By imagining such an extreme scenario, he could walk in the snow and rain with joy rather than complaint and despair. Plus, even if such a thing happened, he was already prepared to be joyful.

Jesus offered the cure of exaggeration to the pharisees. They were blind to justice, mercy, and faith because of their "seriousness". Our Lord said that they "strain out a gnat and swallow a camel!" (Matthew 23:24). What an absurd image, but it showed how ridiculous their legalism was. Then he continued with images of cups that are clean on the outside but filled with filth, of whitewashed tombs that contain decaying bodies.

Take the horrendous tragedies in your life and look at them in a way that will make you laugh. If you are taking life too seriously, have a bowl of camel soup.

18 June 2008

Desire for God

In the days of the Desert Fathers, a young monk sought out an elder monk who was known for his great holiness. The elder agreed to teach the young man everything he knew about prayer and the spiritual life.

He took the young man to a river and instructed him to immerse himself. The young man did and immediately the older man pushed the young man’s head under the water and held him down. The young man submitted to this for a short time, but then he became frightened that he was going to drown. He began to struggle against the old monk’s grip, fighting for air.

Finally, when the young man thought his lungs would burst, the old man released him.
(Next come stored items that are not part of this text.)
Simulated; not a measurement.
{"property": "migration barrier, by several methods", "host": "HfO2", "host_structure": "polar orthorhombic", "defect": "interstitial He", "charge": 0, "unpaired_electrons": 0, "definition": "The highest point of the lowest path that was found on which the guest can travel without end in at least one direction, counted from the defect's lowest form (a form is a relaxed local minimum), at a fixed charge and spin. As for diffusion in equilibrium, the path needn't pass through that form, though a guest that starts there has to get out of it first. The guest may take a host atom's site while that atom stays beside it (within 3.3 Å for the lowest form, unless the path has a lower one, and about 4.7 Å on the way, or 0.3 Å more in the larger cell). It leaves out the energy to form the defect, and any trapping at others. That path is r²SCAN's, for travel along [0 0 1]. Only this charge was tried. It needn't be the stable one at a given Fermi level.", "in_every_method": "The structures are r²SCAN's, in fixed supercells on the host's r²SCAN lattice, and the other methods' values are at those. A method shares the doubts of those that it builds on. There is no zero-point, thermal or spin–orbit term, and the two functionals have no added dispersion term. The values are for supercells with no spin polarisation, and a state with opposite moments on two parts of the defect can be lower.", "check_against_measurements": "The only measured barriers of interstitials in oxides were of H, Li and He in TiO₂, SnO₂ and In₂O₃. The methods agreed far better with each other than with those. The search can miss a lower form or path, which no later method would mend, and a measured barrier can include trapping or be along a harder direction.", "methods": [{"method": "r²SCAN", "program": "dft", "how": "Plane-wave PAW DFT, on the host's r²SCAN lattice, with the supercell fixed and all atoms free. Forms were relaxed from many starts and joined by climbing-image elastic bands, in r²SCAN at 420 eV, in 96 sites with one mean-value k-point. The search then went on from its low forms and hops in 288 sites with the Γ point. In all it took 65 relaxations and 25 bands in r²SCAN. r²SCAN's barrier is from single points on the deciding structures, at 520 eV with one mean-value k-point. Those runs were made earlier, and aren't among the times below.", "known_error": "It missed 5 measured barriers in oxides by 0.42 eV on average (at worst 1.16 too low).", "barrier_eV": 1.42}, {"method": "HSE06", "program": "dft", "how": "r²SCAN's value, plus the change from r²SCAN to HSE06 in self-consistent single points, in 96 sites at 520 eV with one mean-value k-point.", "known_error": "It missed 5 measured barriers in oxides by 0.44 eV on average (at worst 1.17 too low).", "barrier_eV": 1.42}, {"method": "RPA+ on r²SCAN's orbitals", "program": "dft", "how": "r²SCAN's value, plus the change from r²SCAN to exact exchange with random-phase correlation and a local short-range correction, evaluated once on r²SCAN's orbitals. That is for the whole cell of 96 sites at 500 eV, without the cores' correlation, at the one k-point (½, ½, 0).", "known_error": "It missed 5 measured barriers in oxides by 0.47 eV on average (at worst 1.16 too low). Another k-point moved its change by up to 0.24 eV in a test with a small gap, and by 0.03 or less in four others.", "barrier_eV": 1.49, "each_run_with_its_scf": ["66.0 minutes on 60 vCPUs, with 39 GiB", "57.8 minutes on 60 vCPUs, with 38 GiB"]}, {"method": "RPA+ on HSE06's orbitals", "program": "dft", "how": "HSE06's value, plus the change from HSE06 to exact exchange with random-phase correlation and a local short-range correction, evaluated once on HSE06's orbitals. That is for the whole cell of 96 sites at 500 eV, without the cores' correlation, at the one k-point (½, ½, 0).", "known_error": "It missed 5 measured barriers in oxides by 0.47 eV on average (at worst 1.16 too low). Other k-points moved its change by up to 0.05 eV in five hops in Si and Ge.", "barrier_eV": 1.49, "each_run_with_its_scf": ["84.0 minutes on 60 vCPUs, with 60 GiB", "90.5 minutes on 60 vCPUs, with 60 GiB"]}, {"method": "CCSD(T) embedded in RPA+", "program": "dft", "how": "The value in RPA+ on HSE06's orbitals, plus the change when coupled cluster with singles, doubles and perturbative triples replaces it for a region around the defect, in the same cell and at the same k-point. It keeps about 8 to 11 virtual natural orbitals for each occupied one, with an MP2 correction for more. The rest of the crystal stays in RPA+.", "known_error": "It missed 5 measured barriers in oxides by 0.46 eV on average (at worst 1.13 too low). A larger region or more virtual orbitals moved it by up to 0.03 eV in five simple closed-shell hops.", "why_null": "It wasn't run, since a region of whole shells, with all the nearest neighbours of the atoms that change, would have over about 48 occupied orbitals, the limit that was set for these machines' memory.", "barrier_eV": null}], "structures": {"about": "r²SCAN's places in the smaller cell, in Å, of the atoms near the change, at the minimum and then at the saddle, where like atoms are paired by nearness. The saddle needn't lie beside the minimum, so the arrows needn't show a single hop, and an atom's periodic image may be nearer to the guest than the place that is shown.", "unit_cell_ang": [[5.246, 0.0, 0.0], [0.0, 5.03, 0.0], [0.0, 0.0, 5.059]], "supercell_ang": [[10.493, 0.0, 0.0], [5.246, 10.061, 0.0], [5.246, 0.0, 10.118]], "atoms": ["He 0.00 0.00 0.00 → 1.14 -0.06 -1.23", "O 1.04 1.11 -1.64 → 0.64 1.62 -1.94", "O 1.72 -1.53 -1.09 → 1.94 -1.80 -0.90", "Hf 2.66 0.16 -0.38 → 2.80 -0.03 -0.20", "O -1.01 -1.05 -1.33 → -0.81 -0.85 -1.09", "Hf 0.03 2.51 -0.36 → -0.06 2.57 -0.36", "O 1.34 1.20 0.92 → 1.29 1.11 0.76", "Hf -0.34 0.12 -2.94 → -0.42 0.20 -2.97", "Hf 2.29 2.48 -2.92 → 2.24 2.52 -2.89", "O 0.54 -1.57 1.44 → 0.58 -1.55 1.43", "Hf -0.31 0.14 2.18 → -0.32 0.13 2.12", "O -1.36 1.52 0.90 → -1.36 1.49 0.87", "O 1.77 3.47 -1.11 → 1.77 3.53 -1.05", "O 1.25 1.12 -4.18 → 1.24 1.11 -4.22", "O -1.56 1.46 -1.63 → -1.76 1.43 -1.66", "Hf -0.01 -2.58 -0.41 → 0.03 -2.57 -0.39", "O -2.05 -0.86 1.39 → -2.06 -0.87 1.45", "Hf -2.63 0.13 -0.40 → -2.64 0.11 -0.37", "O 3.68 1.51 -1.65 → 3.50 1.39 -1.61", "O 0.55 3.49 -3.63 → 0.58 3.59 -3.77", "O 0.57 -1.54 -3.67 → 0.55 -1.54 -3.53", "O -1.37 1.52 -4.18 → -1.41 1.57 -4.20", "O -0.85 4.18 -1.10 → -0.89 4.19 -1.16", "O 3.17 -0.85 -3.63 → 3.14 -0.86 -3.60", "Hf 2.29 -2.54 -2.91 → 2.31 -2.56 -2.89"]}, "run_times": ["r²SCAN single point, in the DFT code, 2 runs (97 atoms): 17 s each on 16 vCPUs (AMD EPYC).", "HSE06 single point, in the DFT code, 2 runs (97 atoms): 124 to 143 s each on 16 vCPUs (AMD EPYC).", "RPA+ single point on r²SCAN's orbitals, in the DFT code, 2 runs (97 atoms): 3,470 to 3,960 s each on 60 vCPUs (Intel Xeon).", "RPA+ single point on HSE06's orbitals, in the DFT code, 2 runs (97 atoms): 5,039 to 5,432 s each on 60 vCPUs (Intel Xeon)."]}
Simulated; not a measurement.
{"formula": "ScAuSi", "space_group": "P-62m", "property": "relaxed structure and formation energy", "method": {"name": "r²SCAN", "program": "our DFT code", "known_error": "On alloys and other crystals with few anions or none in our tests, it missed measured formation enthalpies by 0.05 eV per atom and volumes by 1.5% on average. Its competing phases and elements may have used any of our builds. Put on one zero, their energies agreed within 0.13 meV per atom in nine of ten, but about one magnetic run in fifty ended in another state."}, "notes": ["A learned potential took the relaxation's first steps, and DFT finished it. No distortion of lower symmetry was looked for, except any that an order of spins or orbitals brings, so the crystal may be unstable against one.", "The values with spin–orbit coupling rest on a further run, with no atom moved. All the others leave it out. In our tests on six compounds, our DFT code and VASP differed by 0.01 eV per atom on average in the coupling's effect on the formation energy.", "The hull is built from a list of measured and predicted phases of these elements, in the same method. Most of those were relaxed by a learned potential and then loosely by DFT, which in a few left the potential's cell as it was.", "In our tests the cohesive energies of 22 transition metals missed by 0.4 eV per atom on average, and a compound carries its elements' errors in proportion.", "The states at the Fermi level are averaged over about 0.1 eV.", "A label such as Si1 counts that element's sites, in the structure's order.", "The formation energy is relative to hcp Sc (ferromagnetic in r²SCAN, unlike the real metal; the moments lower that metal by about 40 meV per Sc atom), fcc Au and diamond Si."], "structure": {"cell": {"a": 6.732, "c": 3.981}, "sites": [["Sc", "3f", 0.4147, 0, 0], ["Au", "3g", 0.7361, 0, 0.5], ["Si", "1a", 0, 0, 0], ["Si", "2d", "1/3", "2/3", 0.5]], "relaxed_in": "r²SCAN", "before_relaxation": {"source": "a calculated one from the Open Quantum Materials Database", "space_group": "P-62m", "cell": {"a": 6.76, "c": 4.011}, "sites": [["Sc", "3f", 0.4159, 0, 0], ["Au", "3g", 0.7373, 0, 0.5], ["Si", "1a", 0, 0, 0], ["Si", "2d", "1/3", "2/3", 0.5]]}}, "values": {"formation_energy_eV_per_atom": -0.796, "energy_above_hull_meV_per_atom": 9, "cohesive_energy_eV_per_atom": 4.84, "band_gap_eV": 0.0, "states_at_fermi_level_per_eV_per_atom": 0.22, "unenhanced_sommerfeld_coefficient_mJ_per_K2_per_mol_of_atoms": 0.51, "density_g_per_cm3": 8.61, "volume_Å3_per_atom": 17.36, "magnetic_order": "none", "formation_energy_with_spin_orbit_eV_per_atom": -0.82, "band_gap_with_spin_orbit_eV": 0.0, "states_at_fermi_level_with_spin_orbit_per_eV_per_atom": 0.22, "dimensions_of_bonding": 3, "is_polar": false, "nearest_neighbours_Å": {"Au–Si": 2.51, "Sc–Si": 2.79}, "neighbours": {"Sc": "5 Si (1 at 2.79 and 4 at 2.84 Å), 6 Au (2 at 2.94 and 4 at 3.15 Å) and 4 Sc at 3.51 Å", "Au": "4 Si (2 at 2.51 and 2 at 2.67 Å), 6 Sc (2 at 2.94 and 4 at 3.15 Å) and 2 Au at 3.08 Å [distorted cuboctahedron]", "Si1": "6 Au at 2.67 Å and 3 Sc at 2.79 Å", "Si2": "3 Au at 2.51 Å and 6 Sc at 2.84 Å"}, "shortest_distances_of_other_pairs_Å": {"Si–Si": 3.89}, "lowest_mixture_of_other_formulas": [{"formula": "Sc2AuSi2", "space_group": "P4/mbm", "share_of_atoms": 0.556, "formation_energy_eV_per_atom": -0.82, "structure_is_from": "OQMD"}, {"formula": "ScAu2", "space_group": "I4/mmm", "share_of_atoms": 0.333, "formation_energy_eV_per_atom": -0.874, "structure_is_from": "the Materials Project"}, {"formula": "Si", "share_of_atoms": 0.111}], "energy_above_that_mixture_meV_per_atom": -49}, "measured": ["Measured on ScSiAu (P-6m2): volume 17.42 Å³/atom (diffraction)."], "notes_on_the_results": {"notes": ["The crystal lies 9 meV per atom above another structure of this formula, a measured one (COD 1510292) in space group P-6m2. That structure has a formation energy of −0.805 eV per atom and 17.7 Å³ per atom, and is listed with 6 atoms in its primitive cell. On its own mesh of k-points, that structure's gap is zero in r²SCAN.", "No lower state came from starting with parallel spins.", "It has no gap, as the valence and conduction bands overlap, by at least 0.26 eV.", "With spin–orbit coupling it has no gap, as the valence and conduction bands overlap by at least 0.27 eV. Without it there is none, as they overlap by at least 0.26 eV. The two overlaps come from different k-points, so a change in them needn't all be the coupling's."]}, "run_times": {"relaxation_and_ground_state": ["The learned potential PET-MAD, first guess at the structure, which DFT may not use (9 atoms): 15 s on 4 vCPUs (Intel Xeon).", "Our DFT code, r²SCAN single point, 5 runs (9 atoms): from 12 s (243 k-points, light settings) to 30 s (96 k-points, spin-polarised) on 4 vCPUs (Intel Xeon), summing to 1.8 min.", "Our DFT code, r²SCAN relaxation (9 atoms, 360 k-points, 5 steps): 29 s on 4 vCPUs (Intel Xeon).", "Our DFT code, r²SCAN single point with band energies, 2 runs (9 atoms, 360 k-points): 16 s (bands at 144 k-points) and 18 s (bands at 391 k-points) on 16 vCPUs (Intel Xeon).", "Our DFT code, r²SCAN single point with band energies, 2 runs (9 atoms, 360 k-points): 16 s (bands at 8 k-points) and 17 s (bands at 11 k-points) on 4 vCPUs (Intel Xeon).", "Our DFT code, r²SCAN single point with density of states (9 atoms, 200 k-points, 1,600-point k-mesh for the density of states): 23 s on 4 vCPUs (Intel Xeon).", "Our DFT code, r²SCAN+SOC single point with density of states (9 atoms, 200 k-points, 1,600-point k-mesh for the density of states): 27 s on 16 vCPUs (Intel Xeon).", "Our DFT code, r²SCAN+SOC single point with band energies (9 atoms, 200 k-points, bands at 11 k-points): 23 s on 16 vCPUs (Intel Xeon).", "Together these used 36 vCPU-minutes."]}}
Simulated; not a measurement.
{"formula": "Ba3Rh(CN)3", "space_group": "P6_3/m", "property": "surface energy and band edges", "of": {"face": "(0 0 0 1)", "termination": "Ba3RhC3N3, with Ba3RhC3N3 at 2.91 Å beneath it as cut"}, "method": {"name": "r²SCAN on a slab, with HSE06 for the band edges that are marked so", "program": "dft", "known_error": "In our tests on ten faces, ionisation energies were on average 0.4 eV off in HSE06 and 0.8 in r²SCAN, and up to 1.1 and 1.7 too low (MgO), and seven faces' affinities 0.3 and 0.4 eV off on average, and up to 0.9 and 1.2; the surface energy is untested."}, "notes": ["The band edges given are the crystal's own.", "The surface stress is rough: in our test on one face of a metal, it went from 0.8 to 1.9 N/m with the mesh and the thickness.", "The cut breaks 8.1 Ba–C (2.99 Å) and 8.1 Ba–N (2.96 Å) bonds per nm², for the two new faces together.", "The slab is bare and stoichiometric. A learned potential (PET-OMat) chose its cut and starting positions, from which r²SCAN relaxed it, with its middle held. A reconstruction may have been missed."], "caution": "Some of these results are doubtful; see the notes after them.", "values": {"surface_energy_J_per_m2": 0.59, "ionisation_energy_eV": 2.41, "electron_affinity_eV": 1.85, "ionisation_energy_hse06_eV": 2.47, "electron_affinity_hse06_eV": 1.51, "work_function_eV": 2.0, "gap_at_face_eV": 0.0, "tensile_surface_stress_averaged_over_directions_N_per_m": 0.6, "outer_atoms_move_out_from_slab_middle_A": {"Ba": -0.07, "Rh": -0.2, "C": 0.0, "N": -0.01}}, "structure": {"cell": {"a": 9.269, "c": 5.818}, "sites": [["Ba", "6h", 0.3755, 0.0688, 0.25], ["Rh", "2c", "1/3", "2/3", 0.25], ["C", "6h", 0.1458, 0.698, 0.25], ["N", "6h", 0.0286, 0.7244, 0.25]], "relaxed_in": "r²SCAN", "starting_structure": "a calculated one from the Materials Project", "slab": {"atoms": 60, "thickness_A": 17.5, "surface_cell": {"a": 9.27, "b": 9.27, "gamma": 120.0}}}, "ground_state": {"method": "r²SCAN", "program": "dft", "energy_above_hull_meV_per_atom": 0, "magnetic_order": "none"}, "notes_on_the_results": {"notes": ["The face has states of its own at the Fermi level. Moments or a larger reconstruction could open a gap and lower the energy.", "The band edges in HSE06 rest on its gap for the crystal, of 0.97 eV. In our tests on eight semiconductors of Ru or Ir, HSE06's gaps were 0.3 eV wider than measured on average, and r²SCAN's were the nearer in six.", "HSE06 was run on a mesh that is coarse for a slab with no gap, so its band edges are less sure.", "The remaining notes are on the crystal's structure and ground state.", "At its size, the gap in r²SCAN is typically 20 to 40% too narrow, by our tests, and can be under half the real one."]}, "run_times": {"this_property": ["The learned potential PET-OMat, first guess at the structure, which DFT may not use (20 atoms): 11 s on 4 vCPUs (AMD EPYC).", "The learned potential PET-OMat, screening and relaxations of candidate slabs, 4 runs: from 2.1 min (at most 128 atoms, 1 face) to 14 min (at most 128 atoms, 14 faces) on 16 vCPUs (AMD EPYC), summing to 27 min.", "r²SCAN relaxation in a fixed cell, 7 runs (cell with vacuum): from 17 s (40 atoms, 9 k-points, 7 steps) to 1.9 min (100 atoms, 8 k-points, 6 steps) on 16 vCPUs (AMD EPYC), summing to 5.3 min.", "r²SCAN single point, 9 runs: from 10 s (40 atoms, 9 k-points, cell with vacuum) to 59 s (100 atoms, 10 k-points, cell with vacuum) on 16 vCPUs (AMD EPYC), summing to 4.3 min.", "r²SCAN single point, 3 runs: from 27 s (20 atoms, 100 k-points) to 28 s (40 atoms, 6 k-points, cell with vacuum) on 4 vCPUs (AMD EPYC), summing to 82 s.", "r²SCAN single point with band energies, 3 runs (cell with vacuum): from 50 s (60 atoms, 36 k-points, bands at 6 k-points) to 2.4 min (100 atoms, 10 k-points, bands at 18 k-points) on 16 vCPUs (AMD EPYC), summing to 4.2 min.", "r²SCAN single point with band energies, 2 runs (20 atoms, bands at 1 k-point): 13 s (45 k-points) and 15 s (80 k-points) on 4 vCPUs (AMD EPYC).", "HSE06 single point with band energies (20 atoms, 45 k-points, bands at 2 k-points): 44 s on 16 vCPUs (AMD EPYC).", "HSE06 single point, 4 runs: from 1.8 min (20 atoms, 45 k-points) to 19 min (60 atoms, 3 k-points, cell with vacuum) on 16 vCPUs (AMD EPYC), summing to 44 min.", "Together these used 23 vCPU-hours.", "These runs were for 3 cuts of its faces together."]}}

The young man stood up, gasping for air, looking at the old man in astonishment.

The elder monk looked at him calmly. “What did you experience while you were under the water?”

“I thought I was going to die,” he spluttered.

“Why were you going to die?”

The young man was angry. “Old man,” he spat, “I needed to breathe. I came here to learn the ways of God, and of prayer. And instead you tried to murder me!”

“You wanted that breath of air more than anything else?”

“Of course.”

“When you desire God as much as you desired that breath of air, then you will understand.”